#### Work to be completed
Range to output from the entries below: the line containing "HSE06 gives ordered" through the line containing "r²SCAN predicts that AsPO5". Set it down exactly, ends included, nothing else.

****************

r²SCAN predicts that the titanium tin oxide Ti<sub>2</sub>SnO<sub>6</sub> (P-31m) has an ε<sub>∞</sub> (r2SCAN) of 5.65.
HSE06 predicts that CaVO2 (R-3m) has a theoretical E<sub>g</sub> (direct) of 3.33 eV.
Boltzmann equation in r2SCAN predicts that KPb intermetallic (I4<sub>1</sub>/acd) has a relative coherence contribution to the lattice thermal conductivity at 300 K (BTE, r2SCAN) of 33.39 %, an anisotropy factor κ<sub>lat</sub>(max)/κ<sub>lat</sub>(min) at T = 300 K from the BTE with the r2SCAN meta-GGA of 1.02, a r2SCAN BTE phonon thermal conductivity κ<sub>ph</sub> in the direction of poorest heat conduction at 300 K of 0.33 W/mK, a ⟨Γ/ω⟩ (phonon BTE, r2SCAN, 300 K) of 5.66 % and a direction-averaged lattice contribution to the thermal conductivity at 300 K from Boltzmann transport theory at the r2SCAN level of 0.34 W/mK.
r²SCAN gives the (332) surface of Th2Pd (I4/mcm) a γ<sub>surf</sub> of 1.27 J m-2.
HSE06 gives ordered CuInSe<sub>0.5</sub>S<sub>1.5</sub> (C2) a theoretical band gap E<sub>g</sub> of 1.09 eV. In the lab, CuInSe0.5S1.5 (alloy, I-42d) shows a band gap of 1.33 eV (film, 295 K, optical transmission).
r²SCAN predicts that the iron boride Fe<sub>3</sub>B<sub>4</sub> (Immm) has a volume per atom of 7.7 Å³ per atom.
r²SCAN predicts that the nickel palladium silicide NiPdSi<sub>2</sub> (P2<sub>1</sub>/m) has a D<sub>calc</sub> of 6.86 g/cm³, an energy above the convex hull of competing phases of 38 meV/atom, an E<sub>coh</sub> per atom of 4.99 eV per atom and a density of states at the Fermi level of 0.32 per eV per atom.
r2SCAN+rVV10 gives the (130) surface of Ca3TeSe2 (Immm) a γ<sub>surf</sub> of 0.51 J m-2.
r²SCAN predicts that Mg<sub>5</sub>Pd<sub>2</sub>In<sub>4</sub> intermetallic (Pbam) has a spectral width of the hyperbolic region of 0.00 eV, a CIELAB chroma of 3, a lightness in CIE L*a*b* colour space of 91, a redness (a*) of -1, a color coordinate b* of 3 and a minimum plasma energy over polarizations of 4.23 eV.
r²SCAN predicts that IrAuIn<sub>4</sub> intermetallic (P4/mmm) has a volume per atom of 22.4 Å³ per atom.
r2SCANh predicts that the barium vanadium oxide Ba<sub>3</sub>V<sub>4</sub>O<sub>13</sub> (C2/c) has an E<sub>f</sub> of -2.97 eV per atom.
r²SCAN predicts that AsPO5 (P41212) has a K<sub>0</sub> of 133 GPa.
G0W0@r2SCAN (with r2SCAN's spin-orbit coupling added) gives orthorhombic indium monosulfide (Pnnm) a theoretical spin-orbit-corrected G0W0 minimum direct gap of 2.52 eV and a theoretical ΔE<sub>g</sub> (direct minus fundamental, SOC-corrected G0W0) of 0.55 eV.
r²SCAN predicts that the dysprosium iridium oxide Dy<sub>6</sub>IrO<sub>12</sub> (R-3) (remark: 4f moments left out; the magnetic order is undecided) has a net magnetic moment μ of 0.16 Bohr magnetons per atom.
r2SCAN+rVV10 predicts that the (001) surface plane of ordered GeTe<sub>0.5</sub>S<sub>0.5</sub> (Pm) has a γ<sub>surf</sub> of 0.22 J m-2.
r2SCAN+rVV10 predicts that the niobium molybdenum carbide NbMoC (Fdd2) has a net magnetic moment μ of 0.00 Bohr magnetons per atom.
r²SCAN gives the (10-1) surface of AsIO5 (Cc) a γ<sub>surf</sub> of 0.56 J m-2.
r²SCAN gives the lithium scandium silicide LiScSi<sub>2</sub> (Cmcm) a D<sub>calc</sub> of 2.56 g/cm³, an energy above the convex hull of competing phases of 39 meV/atom, an E<sub>coh</sub> per atom of 4.24 eV per atom and a density of states at the Fermi level of 0.19 per eV per atom.
r2SCAN+rVV10 gives monoclinic tantalum trisulfide a K<sub>0</sub> of 48 GPa.
B3LYP predicts that Ag2CdSiTeS3 (Cm) (remark: without LO-TO splitting) has a highest optical phonon frequency at Γ of 476 cm-1.
r2SCAN+rVV10 predicts that Ag2Te2S (C2/m) has a net magnetic moment μ of 0.00 Bohr magnetons per atom.
r2SCAN+rVV10 gives Sr<sub>2</sub>Au<sub>3</sub>Bi intermetallic (Fmmm) a D<sub>calc</sub> of 9.94 g/cm³, an energy above the convex hull of competing phases of 39 meV/atom, an E<sub>coh</sub> per atom of 3.70 eV per atom and a density of states at the Fermi level of 0.30 per eV per atom.
HSEsol gives Ge1 Te3 (P2<sub>1</sub>/c) an E<sub>f</sub> of 0.01 eV per atom.
AMSET without the carriers' screening of phonons (r2SCAN's bands fitted to HSE06's, with spin-orbit coupling) gives Al1 Sb1 Te1 Zn1 (R3m) an AMSET-predicted Seebeck coefficient α at 600 K for 10¹⁹ cm⁻³ electron doping of -330 μV K⁻¹, a Fröhlich scattering rate for electrons in the pristine material at 600 K of 35.8 per ps and a fraction of electron scattering due to polar phonons in the pure crystal at 600 K of 84 %.
r²SCAN predicts that Ge1 Mo1 Si1 (P4/nmm) has a volume per atom of 14.2 Å³ per atom.
r²SCAN gives B2 Co9 Ge4 (I-42m) a largest atomic magnetic moment of 0.94 μB, a magnetization of 0.50 T, a magnitude of the spin polarisation of the Fermi-level density of states of 14 % and an energy by which FM order is favored over the best competing order of 20 meV per magnetic atom.
r2SCAN, from the optical spectrum predicts that Pd<sub>3</sub>Pt<sub>2</sub> intermetallic (I4/mmm) has a plasma frequency of the Drude term of 6.93 eV.
r2SCAN+rVV10 predicts that Cu2CdSiTe4 (Pmn21) has a D<sub>calc</sub> of 5.86 g/cm³, an energy above the convex hull of competing phases of 11 meV/atom and an E<sub>coh</sub> per atom of 3.26 eV per atom. In experiments on Cu2CdSiTe4 (stannite, I-42m), the density is 5.86 g/cm³ (300 K, X-ray).
r²SCAN gives the (001) surface plane of lithium gadolinium oxide LiGdO<sub>2</sub> (Pnma) a γ<sub>surf</sub> of 1.09 J m-2.
r2SCAN+rVV10 predicts that the nickel vanadium selenide NiV<sub>2</sub>Se<sub>4</sub> (C2/m) has an E<sub>f</sub> of -0.81 eV per atom.
r2SCAN+rVV10 gives As3 In5 Se3 (Pmm2) a K<sub>0</sub> of 39 GPa.
G0W0@r2SCAN gives skutterudite Sn<sub>3</sub>Ir<sub>2</sub>Te<sub>3</sub> an onset energy of fast electron-initiated impact ionization (G0W0) of 3.92 eV, a theoretical G₀W₀ QP energy gap taken as input to the ionization rates of 1.14 eV, a G0W0 onset of fast hole-initiated impact ionisation of 3.9 eV and an electron lifetime τ(E<sub>c</sub> + 15 eV) from G_0W_0 of 0.59 fs.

With DFT (r2SCAN), we obtain for a Zn atom (bonded to 4 O; 3.34 Å from the defect) at interstitial H (charge -1; as H on metal; nearest metals Ga at 1.6 Å, Zn at 2.0 Å, Zn at 2.1 Å, Zn at 3.2 Å and Zn at 3.3 Å) in In-Ga-Zn oxide (amorphous, 1:3:6 metal atomic ratio) (remark: such values missed their lab check; a learned potential made the glass; usually not the lowest form at this charge) a quadrupole coupling C_Q of ⁶⁷Zn of -12.9 MHz and a field-gradient asymmetry η of 0.65.

Calculations on an isolated Ar⁰–Sn⁰ atom pair (lowest state found, head-on (180° c.m. scattering), c.m. energies) with scalar-relativistic ωB97M-V (remark: not checked against measurements) yield a distance of closest approach (at 1 eV) of 2.334 Å, a distance of closest approach (at 3 eV) of 2.052 Å, a distance of closest approach (at 10 eV) of 1.731 Å, a distance of closest approach (at 30 eV) of 1.438 Å, a distance of closest approach (at 100 eV) of 1.111 Å and a distance of closest approach (at 300 eV) of 0.834 Å.

With ωB97M-V//ωB97X-D3(BJ), we obtain for gas-phase negative ion formation via e⁻ + IrO2Br2 → IrOBr2⁻ + O (remark: not checked against measurements; unsure, as CCSD(T) disagrees) a thermochemical threshold energy at 0 K of 0.06 eV.

Calculations on the gas-phase reaction Ga(Me-amd) → Ga + Me-amd (Me-amd: N,N'-dimethylacetamidinato) with ωB97M(2)//PBE0-D3(BJ) (remark: not checked against measurements) yield a bond dissociation enthalpy at 298 K of 359.5 kJ/mol.

With DFT (r2SCAN), we obtain for a Zn atom (bonded to 4 O; 3.67 Å from the defect) at an O vacancy holding one H (charge -1; as H on metal; the missing O was bonded to 2 Ga and 1 Zn; nearest metals Ga at 1.8 Å, Zn at 1.9 Å, Ga at 2.7 Å, Ga at 3.1 Å and Ga at 3.4 Å) in amorphous In-Ga-Zn oxide (In:Ga:Zn = 1:1:4) (remark: such values missed their lab check; a learned potential made the glass; it may ionize in a larger cell; metals trap two of the electrons, and in HSE06 such forms are almost never as stable as charge +1) a quadrupole coupling C_Q of ⁶⁷Zn of -17.9 MHz and a field-gradient asymmetry η of 0.53.

Calculations on AlCl3/Ge(100)-p(2×2), clean surface with buckled dimers (molecularly adsorbed at 0.78 per nm²) with r²SCAN+rVV10 yield a shortest bond from adsorbate Al to surface Ge of 2.49 Å, a shortest bond from adsorbate Cl to surface Ge of 2.48 Å and a largest change in Al-Cl bond length on adsorption of 0.221 Å.

Calculations on randomly placed Li atoms on Al sites in LiAl (space group Fd-3m) (6.2 per 100 lattice sites, or 12% of the Al sites) with r²SCAN on PBEsol geometries yield a rough share of the projected density of states at the Fermi level (on Li) of 37 % and a rough share of the projected density of states at the Fermi level (on Al) of 63 %.

With hybrid DFT (HSE06), we obtain for a vacant O site with 2 of the surrounding O atoms replaced by 2 N near the SiO2/InGaZnO4 interface (both amorphous, model 2) (a-InGaZnO4 side of interface 1, d = 6.6 Å) (remark: one site in one model) a net spin moment (charge state 0) of 0.00 μB.

Calculations on the (111) lamella of four hexagonal-stacked layers in aluminum arsenide (AlAs) (space group No. 216) (upper and lower faces combined) with DFT (r2SCAN) (remark: not checked against measurements) yield a fault energy of 56.8 mJ/m² and a fault energy before relaxation of 58.4 mJ/m².

With hybrid DFT (HSE06), we obtain for a lithium–nitrogen defect pair (Li_Zn–N_O) in IGZO (InGaZnO4) (space group No. 10) (Ga and Zn ordered in rows, charge +1, spin 1/2, on the O site with 2 Ga and 2 Zn at a mean 2.03 Å, about C1 symmetry, nucleus: N with 1 O at 1.35 Å and 2 Ga at 1.90 to 2.10 Å, part of the defect and with the most spin) (remark: this charge is never the stable one) an isotropic ¹⁴N hyperfine coupling a of 20.6 MHz, an axial ¹⁴N hyperfine coupling b (A∥ = a + 2b) of 27.4 MHz, a quadrupole coupling eQVzz/h of ¹⁴N of -4.70 MHz, a field-gradient asymmetry η of 0.82, a net spin on the atom (in its Voronoi cell) of 0.516 electrons and a net s spin on the atom (in its PAW sphere) of 0.014 electrons.

With transition-state theory on r²SCAN-D4//PBE0-D3(BJ), we obtain for the gas-phase reaction Y(OiPr)3 → Y(OH)(OiPr)2 + propene (remark: not checked against measurements) a log10 of the high-pressure rate constant in s⁻¹ (200 °C) of -16.2, a log10 of the high-pressure rate constant in s⁻¹ (300 °C) of -11.1 and a log10 of the high-pressure rate constant in s⁻¹ (400 °C) of -7.4.

Calculations on brookite TiO2 with 1 Sn for Ti in 16 formula units (stress-free) with DFT-LDA (remark: the same calculation in r2SCAN+rVV10 missed its lab check; these methods wrongly put other TiO2 phases below rutile; the brookite cell's phonons weren't tested) yield an energy relative to the rutile phase of -20.4 meV per formula unit.

Calculations on a 5-layer stack of BN in Ab Bc Cb Bc Ab stacking (site order: bottom to top, uppercase = anion) with HSE06 on r²SCAN+rVV10 geometries (remark: not checked against measurements) yield a calculated band gap of 5.44 eV.

Calculations on a carbon interstitial in aluminum nitride (AlN) (energetically preferred configuration in each charge state) with DD-r²SCAN (remark: not checked against measurements) yield a lowest principal value of the elastic dipole (positive if it expands the crystal) (charge +2, Fermi level at the valence band top) of 8.6 eV, a middle principal value of the elastic dipole (positive if it expands the crystal) (charge +2, Fermi level at the valence band top) of 8.6 eV and a highest principal value of the elastic dipole (positive if it expands the crystal) (charge +2, Fermi level at the valence band top) of 31.4 eV.

Calculations on a nitrogen dopant on an arsenic site in gallium arsenide (GaAs) (electrically neutral) with HSE06 (partly with r²SCAN force constants) + T-matrix and Boltzmann transport (remark: the same calculation in r2SCAN missed its lab check) yield a lattice thermal conductivity at 300 K (1e17 defects/cm³) of 46.2 W/(m K), a lattice thermal conductivity at 300 K (1e18 defects/cm³) of 45.9 W/(m K), a lattice thermal conductivity at 300 K (1e19 defects/cm³) of 44.0 W/(m K), a lattice thermal conductivity at 300 K (1e20 defects/cm³) of 33.9 W/(m K) and a lattice thermal conductivity at 300 K (1e21 defects/cm³) of 17.7 W/(m K).

With transition-state theory on ωB97M-V//PBE0-D3(BJ) with Lindemann falloff, we obtain for the gas-phase reaction Ir(acac)(cod) → Ir(CH3)(cod) + CH3C(O)CHCO (acac: acetylacetonate, cod: 1,5-cyclooctadiene) (remark: this method missed its lab check on main-group rates; the saddle lies below the separated products; a bond opens before this saddle, over an unknown barrier) a log10 of an upper bound on the rate constant in s⁻¹ (300 °C, in 100 Pa of N2) of -7.2.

When Au2SrSb2 (space group P4/nmm, No. 129) is calculated with r2SCAN+rVV10, the ε′(633 nm) is 5.5 and the imaginary dielectric function ε_2(633 nm) is 16. When FeNiSi2O6 (space group C2/c, No. 15) is calculated with r2SCAN+U, the nearest-neighbour Si–O distance is 1.60 Å, the nearest-neighbour Fe–O distance is 2.00 Å and the nearest-neighbour Ni–O distance is 2.03 Å. We ran DFT (r2SCAN) on Er3PrNa4S8 (space group R-3m, No. 166) and found that its atomic volume is 23 Å³/atom. We ran DFT (r2SCAN) on Y3UN4 (space group I4/mmm) and found that its nearest-neighbour U–N distance is 2.31 Å and its nearest-neighbour Y–N distance is 2.43 Å. When GaIn3Y4 (space group P4/mmm, No. 123) is calculated with DFT (r2SCAN), the imaginary part of the dielectric constant due to interband transitions at 0.5 eV is 19, the imaginary part of the dielectric constant due to interband transitions at 0.75 eV is 33, the imaginary part of the dielectric constant due to interband transitions at 1 eV is 31, the imaginary part of the dielectric constant due to interband transitions at 1.25 eV is 42, the imaginary part of the dielectric constant due to interband transitions at 1.5 eV is 33 and the imaginary part of the dielectric constant due to interband transitions at 2 eV is 26. We ran DFT (r2SCAN) on Sn4AuRh3Ca2 (space group P-4m2, No. 115) and found that its Ca-3d N(E_F) per eV per Ca atom is 0.42, its Rh-4d N(E_F) per eV per Rh atom is 0.69, its Au-5d N(E_F) per eV per Au atom is 0.13, its Sn-5s N(E_F) per eV per Sn atom is 0.055 and its Sn-5p N(E_F) per eV per Sn atom is 0.51. We ran r2SCAN+rVV10 shifted to the HSE06 gap on HoTbO2Br2 (space group P4mm, No. 99) (remark: 4f levels left out) and found that its direct optical absorption onset E_onset at 1 μm⁻¹ is 6.06 eV, its calculated onset–gap separation (E_onset − E_gap) is 0.49 eV, its direct optical absorption onset E_onset at 10 μm⁻¹ is 6.50 eV, its α_dir(589 nm) is 0.00 per μm and its ideal solar cell efficiency η (thickness L = 0.5 μm, direct absorption) is 0.0 %. When K3YBi2Te6 (space group C2/m) is calculated with r2SCAN+rVV10, the number of electrons in occupied 5s states per Te atom is 1.8, the VBM-referenced center of mass of the occupied Te 5s partial DOS is -9.84 eV, the number of electrons in occupied 5p states per Te atom is 4.8 and the VBM-referenced center of mass of the occupied Te 5p partial DOS is -1.34 eV. When α-disodium carbonate is calculated with DFT (r2SCAN), the ∂E_g/∂p is 92.0 meV/GPa, the calculated band gap volume deformation potential is -4.17 eV, the calculated direct-gap volume deformation potential a_V is -4.17 eV and the bulk modulus B is 45.3 GPa. Experiment gives Na2CO3 (C2/m) a bulk modulus of 41 GPa (single crystal, 295 K, single-crystal X-ray diffraction in a diamond anvil cell). We ran DFT (r2SCAN) on Ti4SiBi2 (space group I4/mcm) and found that its magnetization M is 0.0 μB per atom. When AlRhSc2 (space group P4/mmm, No. 123) is calculated with DFT (r2SCAN), the average interband dielectric loss factor ε″ over the 800–2500 nm band is 27. When Rh3Ho2Ge5 (space group Ibam, No. 72) is calculated with DFT (r2SCAN), the formation enthalpy is -0.8 eV/atom. When Rh2NiCo (space group P4/mmm, No. 123) is calculated with DFT (r2SCAN), the calculated energy band gap is 0.0 eV. We ran DFT (r2SCAN) on ThGeO4 (space group I41/a) and found that its m_h* (ab plane) is 2.8 m0 and its effective hole mass along the crystallographic c axis is 4.7 m0. When MoScB2 (space group Amm2, No. 38) is calculated with DFT (r2SCAN), the reflectance at 450 nm is 44 %, the reflectance at 550 nm is 45 %, the reflectance at 633 nm is 48 % and the reflectance at 650 nm is 49 %. When NiCaP2O7 (space group P-1, No. 2) is calculated with r2SCAN+U, the second-order elastic constant C44 is 40.6 GPa, the second-order elastic constant C55 is 22.3 GPa, the second-order elastic constant C66 is 54.2 GPa, the second-order elastic constant C14 is 6.2 GPa, the second-order elastic constant C15 is -3.6 GPa and the second-order elastic constant C16 is 0.6 GPa.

****************

#### Written solution
HSE06 gives ordered CuInSe<sub>0.5</sub>S<sub>1.5</sub> (C2) a theoretical band gap E<sub>g</sub> of 1.09 eV. In the lab, CuInSe0.5S1.5 (alloy, I-42d) shows a band gap of 1.33 eV (film, 295 K, optical transmission).
r²SCAN predicts that the iron boride Fe<sub>3</sub>B<sub>4</sub> (Immm) has a volume per atom of 7.7 Å³ per atom.
r²SCAN predicts that the nickel palladium silicide NiPdSi<sub>2</sub> (P2<sub>1</sub>/m) has a D<sub>calc</sub> of 6.86 g/cm³, an energy above the convex hull of competing phases of 38 meV/atom, an E<sub>coh</sub> per atom of 4.99 eV per atom and a density of states at the Fermi level of 0.32 per eV per atom.
r2SCAN+rVV10 gives the (130) surface of Ca3TeSe2 (Immm) a γ<sub>surf</sub> of 0.51 J m-2.
r²SCAN predicts that Mg<sub>5</sub>Pd<sub>2</sub>In<sub>4</sub> intermetallic (Pbam) has a spectral width of the hyperbolic region of 0.00 eV, a CIELAB chroma of 3, a lightness in CIE L*a*b* colour space of 91, a redness (a*) of -1, a color coordinate b* of 3 and a minimum plasma energy over polarizations of 4.23 eV.
r²SCAN predicts that IrAuIn<sub>4</sub> intermetallic (P4/mmm) has a volume per atom of 22.4 Å³ per atom.
r2SCANh predicts that the barium vanadium oxide Ba<sub>3</sub>V<sub>4</sub>O<sub>13</sub> (C2/c) has an E<sub>f</sub> of -2.97 eV per atom.
r²SCAN predicts that AsPO5 (P41212) has a K<sub>0</sub> of 133 GPa.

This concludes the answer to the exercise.